:: TASK ::
According to the Brisbane Local Food text, what does the writer hope to turn the bath tub into?

:: TEXT SEGMENT ::
◇ ◇ ◇ ◇ ◇

Brisbane Local Food

Growing local

Well then.

You turn your back for five minutes and the greening business takes off.

It's scary. There's a thickening -- and, dare I say it, a quickening.. 

Outback, plants rule.

I don't think there is one seedling  -- and few seeds -- that haven't settled in situ and are now officially on the grow list. 

I must be doing a few things right.

At times like this it all seems to come together in a holistic garden-of-eden sort of way.

Let's see,...

I have spring onions a plenty, parsley,coriander, leaf celery, basil, tomatoes, brassicas, my trombonchino has taken off, potatoes, even the root veges have taken to the depths (touch wood), pepper leaf, climbing beans,lemons, nopales, broad beans, mizuna,Okinawan spinach, pigeon peas, chokoes (of course)...  burdock, purple yams, jicama, sunchokes  and yam bean.

On the go, soon to be planted out, are a range of radicchio/chicories and the rakkyo onions I just divided. In hope of starch  I have elephant's foot  and African yams being nurseried. 


I have been renovating my ponds with the notion of growing more species of edible water plants. I added one to the two I had, and hope to convert my bath tub into a yabby pond.*  

Now that I'm master of the art of water conditioning I am confident I can keep the life aquatic in comfort. 

Above ground --and water -- i'm gonna have another crack at growing paw paws. Most trees, even wee ones,offering edibles, don't survive well on my patch of sand -- but a neighbour ( 800 metres away) has done wonders with a pawpaw grove grown over many years of attention.So I'm gonna beg for his seed and advice. 

And figs...I want a fig tree.

But for now, everything's copacetic.

* Aside from a mix of online info, keeping and growing yabbies is referenced in these manuals which I hope to study. Ironically, friends catch sand and mud crabs when I'm thinking freshwater crustacea. Guess I'll need to later consider crabbing in the brine.

◇ ◇ ◇ ◇ ◇

:: SOURCE DATA ::
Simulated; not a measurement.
{"material": "amorphous Si₀.₈La₀.₂O₁.₉ on monolayer MoTe₂", "family": "amorphous insulators on monolayer channels", "design": {"channel": "MoTe2", "host": "Si", "guest": "La", "share": 0.2, "nitrogen": 0}, "what": "one periodic stack of amorphous Si₀.₈La₀.₂O₁.₉ and monolayer MoTe₂, with two interfaces", "formula": "La10Mo12H8O99Si40Te24", "method": "A stack is periodic, with one perfect trigonal prismatic sheet of 12 formula units between the two faces of a film of the insulator. The film was melted and quenched alone by the learned potential PET-MAD, with every mass set to 25 u, and four hydrogens on each face, which extra anions balance (two H₂O in an oxide). Restraints kept it within 21 Å, the anions apart, and each hydrogen on an anion near its face. That potential, with D3's dispersion, laid the sheet on the film and set the stack's height. Then r²SCAN+rVV10 relaxed its atoms for up to about eight steps at Γ, and r²SCAN at one other k-point lined up the sheet and the film's middle by the potentials at their atoms. The insulator's edges are medians over 6 cells of the glass alone, which PET-MAD quenched and r²SCAN relaxed. They are from PBE0 with 1/ε∞ of exact exchange, in one snapshot of PET-MAD's zero-point and 300 K vibrations. The sheet is cut from the 2H crystal, as r²SCAN+rVV10 relaxes that. Its edges are the free sheet's in HSE06, each moved as spin–orbit coupling moves r²SCAN's. The code is our DFT code, but for the crystal, the spin–orbit shifts and the glass's ε∞, which are VASP's.", "check_against_measurements": {"summary": "This method failed its check, against 20 barriers for holes by photoemission on MoS₂ and WS₂ of one or more layers. A change of insulator was 1.31 eV off (root mean square), where 0.5 was allowed and predicting no change gives 1.28. The values were 1.0 eV off, and the worst, one each of TiO₂ and ZnO, 2.5 eV. Three changes of channel on silica were 0.95 eV off, against 0.57. Six conduction edges by internal photoemission were from 0.4 eV too low to 1.4 eV too high. These figures are from before hydrogen was tethered to the anions in the melt. The channel's gap, which the barrier for electrons subtracts, is unchecked, as are the density, the permittivity and the bonds.", "properties": {}}, "caveats": ["The barriers rest on the dipoles of the film's faces, which the potential and the assumed amount of hydrogen set, and the standard errors leave that out. The potential feels no long-range field, and nothing keeps a film unpolarised. So a stack's barriers are for the film's middle, between faces whose own can differ by 2 eV. An insulator that is grown on a sheet may meet it quite differently, and its screening of the sheet's gap isn't included.", "A stack has a gap if r²SCAN gives it over 0.3 eV at its one k-point. The others are averaged in, and the mean is unsound if they are the majority.", "By our own rule, a cell is partly crystallised if its cations' strongest Bragg peak is over half a perfect crystal's. Glassy ones have 0.15 to 0.4 of it, and some lie between.", "The hybrid's gaps of these glasses can miss those of real films by about 2 eV either way. Silica's is 9.9 eV against a measured 8.9 (Afanas'ev and Stesmans, 2000).", "The quick quench leaves defects in some films, such as molecules of water, or silicon with under four anions."], "against_photoemission": "This very pair wasn't compared. In the check's SiO₂ on multilayer MoTe₂, the insulator's conduction edge over the channel's valence edge is 0.28 eV below one group's measured value. This design may miss by another amount.", "this_stack": {"electron_barrier_ev": 2.407, "hole_barrier_ev": 4.387, "r2scan_gap_at_one_k_point_ev": 1.501}, "mean_of_all_stacks": {"electron_barrier_ev": 2.299, "hole_barrier_ev": 4.497, "percent_with_a_gap": 100.0}, "partly_crystallised": false, "strongest_bragg_peak_of_the_cations": 0.191, "closest_pair_across_without_hydrogen": {"atoms": "Te–O", "angstrom": 3.05}, "hydrogens_on_no_anion": 0, "oxygens_with_two_or_more_hydrogens": 1, "silicons_with_under_four_anions": 0, "quench_ps": 14.7, "structure_from_learned_potential": {"lattice_angstrom": [[12.271, 0.0, 0.0], [-6.135, 10.627, 0.0], [0.0, 0.0, 27.052]], "sites_fractional": [["Mo", 0.1666, 0.6711, 0.0593], ["Te", 0.8293, 0.3338, 0.9928], ["Te", 0.8334, 0.3366, 0.1259], ["Mo", 0.3311, 0.0017, 0.0601], ["Te", 0.9988, 0.6676, 0.9921], ["Te", 0.9991, 0.6708, 0.125], ["Mo", 0.165, 0.1693, 0.0586], ["Te", 0.8333, 0.8366, 0.9911], ["Te", 0.8335, 0.8373, 0.1231], ["Mo", 0.3329, 0.502, 0.0588], ["Te", 0.9993, 0.1701, 0.9916], ["Te", 0.9981, 0.17, 0.1245], ["Mo", 0.4973, 0.8354, 0.0597], ["Te", 0.167, 0.504, 0.9934], ["Te", 0.1654, 0.5022, 0.125], ["Mo", 0.4986, 0.3366, 0.0594], ["Te", 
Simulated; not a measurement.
{"material": "amorphous SiO₂/largely crystalline HfO₂ with an oxide layer of 75% Th and 25% Mo", "family": "dipole layers between amorphous silica and largely crystalline hafnia", "design": {"dopant": "Mo", "codopant": "Th", "share": 75}, "added_cations_1e14_per_cm2": {"Mo": 1.81, "Th": 5.44}, "method": "Learned potentials made this structure. NEP89 quenched the two films, and PET-MAD relaxed them, and then, with every mass set to 25 u, melted the middle of the stack at 5000 K, held it at 3200 K for 4.5 ps, cooled it to 1400 K in 9 ps and then to 100 K, and relaxed it. r²SCAN at 500 eV (PAW, Γ point, dipole correction) then relaxed it for up to 12 steps, towards 0.12 eV/Å. Atoms tagged 0 stayed where the potentials put them, and those tagged 2 moved as one body. The undoped stacks' and crystalline oxides' values were calculated beforehand in the DFT code, with the same PAW files. A threshold shift is the vacuum step of a blank, which is the same stack with a layer of HfO₂, less this stack's.", "check_against_measurements": "This method missed its check: for six elements, differences between mean shifts were 0.32 V off, where 0.25 was allowed and predicting no change gives 0.44. That supports a large change's direction, and not its size. The other quantities are unchecked. No measured shift was compared for Mo. No measured shift was compared for Th.", "limits": "There is no silicon channel, gate metal or fixed charge, and the layer was put at the interface by hand. The potentials have no explicit long-range electrostatics. PET-MAD's energies favour large dipoles more than r²SCAN's do, so it probably exaggerates differences between layers. The slab's free faces can set its gap. The melt's height is fixed by an assumed volume for each oxide, which the added thickness mostly repeats.", "note": "This is one small glass. Its step scatters from glass to glass by 0.6 to 1.2 V, depending on the layer, so only the mean of many is a prediction. A state's shares are as the DFT code divides it among the atoms, and another division would give other shares.", "zero_of_the_shifts": "The blank only adds HfO₂ to HfO₂, which should shift nothing, yet its vacuum step lies 0.26 ± 0.05 V from that of the stack with no layer, for an unknown cause. So the zero of these shifts is unsure by about that much, and those from the blank were mostly more negative than the measured ones.", "threshold_shift_of_all_cells_V": {"mean": -0.302, "standard_error": 0.068, "cells": 125, "mean_from_the_stack_with_no_layer": -0.033}, "r2SCAN": {"vacuum_step_hafnia_less_silica_eV": -0.455, "slab_gap_eV": 2.692, "highest_filled_state_shares": {"O": 0.91, "Si": 0.0, "Hf": 0.04, "Mo": 0.0, "Th": 0.05}, "lowest_empty_state_shares": {"O": 0.38, "Si": 0.0, "Hf": 0.05, "Mo": 0.56, "Th": 0.0}, "threshold_shift_V": -1.138, "largest_force_left_eV_per_angstrom": 0.098, "dopants": {"Mo": {"effective_coordination_number": 3.89, "oxygen_bond_angstrom": 1.769, "share_of_its_oxygens_on_Si": 0.0, "share_of_its_oxygens_on_Hf": 0.62}, "Th": {"effective_coordination_number": 5.23, "oxygen_bond_angstrom": 2.306, "share_of_its_oxygens_on_Si": 0.38, "share_of_its_oxygens_on_Hf": 0.54}}, "Si_O_Si_bridges": 41, "oxygens_on_one_Si": 14, "O_O_bonds": 0}, "structure_from_the_learned_potentials": {"cell_angstrom": [10.5, 10.5, 30.0], "elements": "O O O Si O O Si O O Si Si Si O O Si Si O Si O Si O Si Si Si O O Si O Si O O O Si Si O O Si O O Si O O Si O O O O O O O O O O Si O Si Si O O Si O O O O O O O O Si O O O O O O O Hf Hf Hf Hf Hf Hf O Hf O Hf O O O O Hf O Hf O O O Hf O O Hf O O O O O O Hf Hf O O O O Hf Hf O O O O O O O O O O Hf O O O O O Hf Hf Hf Hf O Hf O Hf O O O O O Hf O O O O Mo O Th Mo Th O O O O Th O Th Th O O O O O O O O Th", "tags": "10010000100000111011110111110010001010000100001011110011000110000111010121122221211111121222112222112211111121212121211121222121221122221212122111111111111111111111111111", "positions_angstrom": [[9.542, 0.097, 10.93], [1.394, 6.51, 7.432], [8.62, 4.161, 5.175], [10.025, 7.395, 10.978], [8.257, 10.079, 8.715], [5.277, 7.773, 5.647], [3.845, 8.242, 6.215], [9.301, 0.424, 6.613], [5.181, 8.512, 10.01], [4.896, 7.31, 8.925], [1.675, 0.043, 8.801], [8.517, 4.153, 8.303], [9.757, 8.275, 7.346], [2.667, 0.768, 7.764], [8.367, 9.733, 10.293], [5.141, 1.778, 10.999], [0.047, 4.627, 13.868], [6.628, 7.547, 6.501], [4.369, 6.034, 9.768], [0.472, 0.713, 11.276], [3.987, 2.299, 9.952], [4.6, 3.722, 13.173], [4.367, 3.67, 6.218], [5.56, 9.379, 11.318], [3.694, 3.745, 16.361], [0.364, 8.151, 12.122], [8.28, 5.006, 11.418], [0.894, 0.422, 12.803], [2.022, 5.938, 6.05], [6.277, 7.185, 8.068], [4.284, 5.162, 12.403], [3.202, 4.806, 6.083], [3.911, 0.792, 6.753], [8.727, 9.536, 7.264], [6.328, 2.069, 9.854], [3.847, 7.892, 7.819], [4.991, 4.666, 15.993], [3.892, 2.138, 5.795], [4.679, 3.568, 7.807], [0.535, 7.675, 8.153], [0.061, 2.708, 6.344], [8.654, 3.714, 12.36], [7.195, 4.681, 5.845], [7.486, 8.92, 6.433], [1.434, 8.998, 8.397], [0.747, 5.16, 5.333], [5.481, 4.108, 14.458], [3.81, 9.864, 5.972], [8.669, 8.164, 10.541], [7.034, 10.01, 11.138], [5.262, 8.631, 12.716], [9.782, 2.198, 14.195], [7.202, 4.192, 7.383], [10.064, 4.243, 5.994], [10.081, 9.173, 15.009], [3.452, 5.945, 11.14], [5.148, 2.332, 8.736], [7.341, 6.294, 5.784], [0.371, 0.977, 8.599], [9.176, 3.66, 13.932], [1.768, 0.024, 10.44], [2.702, 7.331, 5.46], [9.688, 4.899, 7.446], [8.979, 2.593, 8.42], [5.714, 4.137, 5.367], [0.246, 7.04, 9.595], [2.178, 4.98, 10.966], [8.274, 4.708, 9.81], [9.943, 1.676, 7.468], [3.071, 7.414, 11.616], [5.21, 1.019, 7.749], [9.595, 5.992, 11.7], [9.997, 0.941, 24.825], [7.987, 9.712, 18.933], [9.617, 6.527, 16.398], [1.248, 3.334, 22.809], [3.0, 4.752, 23.29], [1.248, 2.089, 24.397], [8.253, 7.334, 24.4], [0.106, 0.594, 15.208], [6.5, 4.753, 23.29], [8.185, 3.33, 20.618], [6.276, 9.208, 16.347], [8.296, 5.044, 16.906], [9.774, 6.986, 21.061], [1.406, 3.31, 20.633], [6.24, 2.271, 20.499], [8.259, 8.583, 22.818], [7.393, 6.739, 17.688], [1.249, 5.862, 23.01], [10.0, 9.998, 23.303], [1.251, 8.584, 22.817], [10.07, 0.128, 19.156], [7.944, 0.558, 15.269], [10.004, 8.63, 24.779], [2.999, 8.632, 24.773], [8.249, 2.087, 24.395], [2.997, 3.384, 24.765], [2.905, 4.581, 21.24], [6.402, 5.702, 19.182], [9.998, 3.383, 24.77], [4.748, 0.614, 23.006], [0.943, 1.572, 19.693], [2.102, 0.24, 15.006], [6.548, 4.692, 21.121], [0.49, 2.288, 10.987], [4.744, 8.584, 20.712], [2.882, 0.482, 19.404], [4.751, 5.866, 23.002], [10.051, 4.033, 21.046], [6.497, 3.383, 24.761], [10.008, 0.282, 17.122], [2.997, 10.0, 23.299], [8.419, 8.337, 20.637], [3.004, 6.189, 24.818], [8.611, 1.568, 19.786], [8.251, 0.61, 23.011], [6.619, 9.82, 21.207], [1.451, 9.652, 19.033], [9.914, 9.759, 21.096], [2.999, 0.944, 24.821], [6.486, 7.403, 20.275], [1.247, 0.612, 23.012], [4.746, 3.34, 22.807], [6.498, 10.001, 23.298], [3.381, 7.34, 20.131], [6.501, 6.19, 24.817], [3.273, 2.16, 20.463], [8.255, 3.334, 22.809], [8.252, 5.863, 23.006], [6.634, 0.562, 19.578], [4.656, 3.59, 20.699], [4.747, 2.09, 24.391], [4.752, 7.336, 24.396], [10.0, 6.188, 24.822], [10.0, 4.749, 23.295], [4.817, 10.088, 19.317], [1.251, 7.335, 24.401], [3.039, 9.779, 21.192], [6.502, 8.632, 24.77], [9.859, 8.307, 18.889], [4.75, 8.588, 22.814], [6.496, 0.943, 24.819], [3.237, 1.736, 15.779], [4.684, 0.275, 11.436], [1.539, 5.522, 16.179], [1.34, 2.517, 16.004], [7.978, 7.45, 14.519], [6.401, 0.424, 16.02], [8.024, 4.474, 18.952], [1.224, 7.873, 20.48], [1.291, 4.076, 17.036], [6.114, 6.769, 13.813], [5.037, 1.041, 15.003], [1.737, 4.225, 18.773], [8.204, 4.387, 14.973], [6.997, 5.747, 11.998], [10.357, 7.004, 14.283], [6.28, 4.489, 16.96], [8.668, 8.526, 16.918], [1.366, 3.589, 12.385], [1.93, 7.718, 14.31], [4.855, 6.23, 15.596], [4.727, 4.76, 19.144], [6.458, 1.269, 17.581], [10.03, 3.966, 17.216], [5.452, 2.718, 12.248], [3.217, 2.966, 13.575], [3.34, 1.091, 17.566], [2.462, 9.131, 12.909]]}, "structure_after_r2SCAN": {"cell_angstrom": [10.5, 10.5, 30.0], "elements": "O O O Si O O Si O O Si Si Si O O Si Si O Si O Si O Si Si Si O O Si O Si O O O Si Si O O Si O O Si O O Si O O O O O O O O O O Si O Si Si O O Si O O O O O O O O Si O O O O O O O Hf Hf Hf Hf Hf Hf O Hf O Hf O O O O Hf O Hf O O O Hf O O Hf O O O O O O Hf Hf O O O O Hf Hf O O O O O O O O O O Hf O O O O O Hf Hf Hf Hf O Hf O Hf O O O O O Hf O O O O Mo O Th Mo Th O O O O Th O Th Th O O O O O O O O Th", "tags": "10010000100000111011110111110010001010000100001011110011000110000111010121122221211111121222112222112211111121212121211121222121221122221212122111111111111111111111111111", "positions_angstrom": [[9.57, 0.167, 10.936], [1.394, 6.51, 7.432], [8.62, 4.161, 5.175], [10.1, 7.458, 10.967], [8.257, 10.079, 8.715], [5.277, 7.773, 5.647], [3.845, 8.242, 6.215], [9.301, 0.424, 6.613], [5.198, 8.558, 9.976], [4.896, 7.31, 8.925], [1.675, 0.043, 8.801], [8.517, 4.153, 8.303], [9.757, 8.275, 7.346], [2.667, 0.768, 7.764], [8.412, 9.778, 10.292], [5.227, 1.856, 11.001], [0.178, 4.767, 13.758], [6.628, 7.547, 6.501], [4.372, 6.039, 9.765], [0.492, 0.834, 11.188], [4.027, 2.335, 9.979], [4.785, 3.875, 13.142], [4.367, 3.67, 6.218], [5.595, 9.427, 11.28], [3.895, 3.895, 16.304], [0.446, 8.261, 12.071], [8.333, 5.098, 11.387], [1.013, 0.689, 12.716], [2.022, 5.938, 6.05], [6.277, 7.185, 8.068], [4.452, 5.308, 12.399], [3.202, 4.806, 6.083], [3.911, 0.792, 6.753], [8.727, 9.536, 7.264], [6.37, 2.091, 9.808], [3.847, 7.892, 7.819], [5.189, 4.823, 15.966], [3.892, 2.138, 5.795], [4.679, 3.568, 7.807], [0.535, 7.675, 8.153], [0.061, 2.708, 6.344], [8.689, 3.813, 12.337], [7.195, 4.681, 5.845], [7.486, 8.92, 6.433], [1.434, 8.998, 8.397], [0.747, 5.16, 5.333], [5.683, 4.275, 14.411], [3.81, 9.864, 5.972], [8.752, 8.222, 10.509], [7.078, 10.033, 11.14], [5.263, 8.705, 12.682], [9.973, 2.385, 14.085], [7.202, 4.192, 7.383], [10.064, 4.243, 5.994], [10.296, 9.335, 14.953], [3.492, 5.97, 11.177], [5.148, 2.332, 8.736], [7.341, 6.294, 5.784], [0.371, 0.977, 8.599], [9.298, 3.83, 13.868], [1.788, 0.059, 10.424], [2.702, 7.331, 5.46], [9.688, 4.899, 7.446], [8.979, 2.593, 8.42], [5.714, 4.137, 5.367], [0.298, 7.029, 9.594], [2.273, 4.924, 11.146], [8.297, 4.753, 9.79], [9.943, 1.676, 7.468], [3.088, 7.465, 11.539], [5.21, 1.019, 7.749], [9.637, 6.08, 11.685], [10.252, 1.328, 24.706], [8.242, 10.073, 18.823], [9.84, 6.758, 16.361], [1.503, 3.721, 22.69], [3.256, 5.138, 23.172], [1.503, 2.476, 24.278], [8.509, 7.72, 24.281], [0.303, 0.752, 15.107], [6.755, 5.139, 23.171], [8.436, 3.68, 20.515], [6.506, 9.483, 16.322], [8.5, 5.284, 16.844], [10.02, 7.348, 20.985], [1.656, 3.66, 20.502], [6.493, 2.642, 20.371], [8.514, 8.97, 22.699], [7.57, 7.011, 17.541], [1.505, 6.249, 22.891], [10.256, 10.384, 23.184], [1.506, 8.97, 22.698], [10.31, 0.479, 19.05], [8.198, 0.754, 15.181], [10.259, 9.017, 24.661], [3.254, 9.018, 24.654], [8.504, 2.473, 24.276], [3.252, 3.771, 24.646], [3.143, 4.943, 21.115], [6.637, 6.072, 19.109], [10.253, 3.769, 24.652], [5.004, 1.0, 22.887], [1.194, 1.921, 19.556], [2.313, 0.402, 14.85], [6.792, 5.068, 21.013], [0.516, 2.395, 10.848], [5.01, 8.96, 20.599], [3.119, 0.819, 19.31], [5.006, 6.253, 22.883], [10.307, 4.383, 20.918], [6.752, 3.77, 24.642], [10.262, 0.535, 17.011], [3.252, 10.387, 23.18], [8.677, 8.702, 20.549], [3.259, 6.576, 24.7], [8.863, 1.935, 19.664], [8.506, 0.996, 22.892], [6.878, 10.21, 21.092], [1.677, 9.989, 18.957], [10.168, 10.13, 20.984], [3.254, 1.33, 24.702], [6.75, 7.787, 20.168], [1.502, 0.998, 22.893], [5.002, 3.726, 22.688], [6.754, 10.387, 23.18], [3.662, 7.712, 20.032], [6.756, 6.576, 24.699], [3.523, 2.525, 20.318], [8.51, 3.721, 22.69], [8.507, 6.249, 22.888], [6.884, 0.932, 19.45], [4.898, 3.949, 20.582], [5.003, 2.476, 24.272], [5.007, 7.722, 24.278], [10.255, 6.574, 24.704], [10.256, 5.136, 23.176], [5.076, 10.454, 19.209], [1.506, 7.721, 24.282], [3.296, 10.148, 21.08], [6.757, 9.018, 24.652], [10.078, 8.622, 18.804], [5.005, 8.975, 22.696], [6.752, 1.33, 24.7], [3.451, 1.89, 15.641], [4.751, 0.35, 11.426], [1.72, 5.678, 15.986], [1.549, 2.7, 15.82], [8.184, 7.582, 14.416], [6.632, 0.682, 15.92], [8.275, 4.84, 18.874], [1.48, 8.239, 20.393], [1.496, 4.256, 16.884], [6.272, 6.892, 13.798], [5.262, 1.224, 14.866], [1.955, 4.499, 18.608], [8.375, 4.582, 14.921], [7.056, 5.863, 11.946], [10.522, 7.113, 14.234], [6.509, 4.672, 16.884], [8.887, 8.786, 16.855], [1.443, 3.408, 12.486], [2.098, 7.859, 14.218], [5.006, 6.38, 15.571], [4.969, 5.13, 19.034], [6.695, 1.6, 17.438], [10.237, 4.142, 17.076], [5.596, 2.838, 12.2], [3.437, 3.083, 13.58], [3.55, 1.285, 17.432], [2.588, 9.249, 12.82]]}, "run_times": ["melt and quench of 2 cells with the learned potential PET-MAD, 64 runs (170 atoms): 2,316 to 6,025 s each on 4 vCPUs (AMD EPYC, Intel Xeon).", "r²SCAN relaxation, 127 runs (170 atoms): 137 to 1,621 s each on 16 vCPUs (AMD EPYC, Intel Xeon).", "HSE06 single point, 4 runs (170 atoms): 528 to 2,302 s each on 16 vCPUs (AMD EPYC, Intel Xeon)."]}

◇ ◇ ◇ ◇ ◇

:: REPLY TO THE TASK ::
A yabby pond.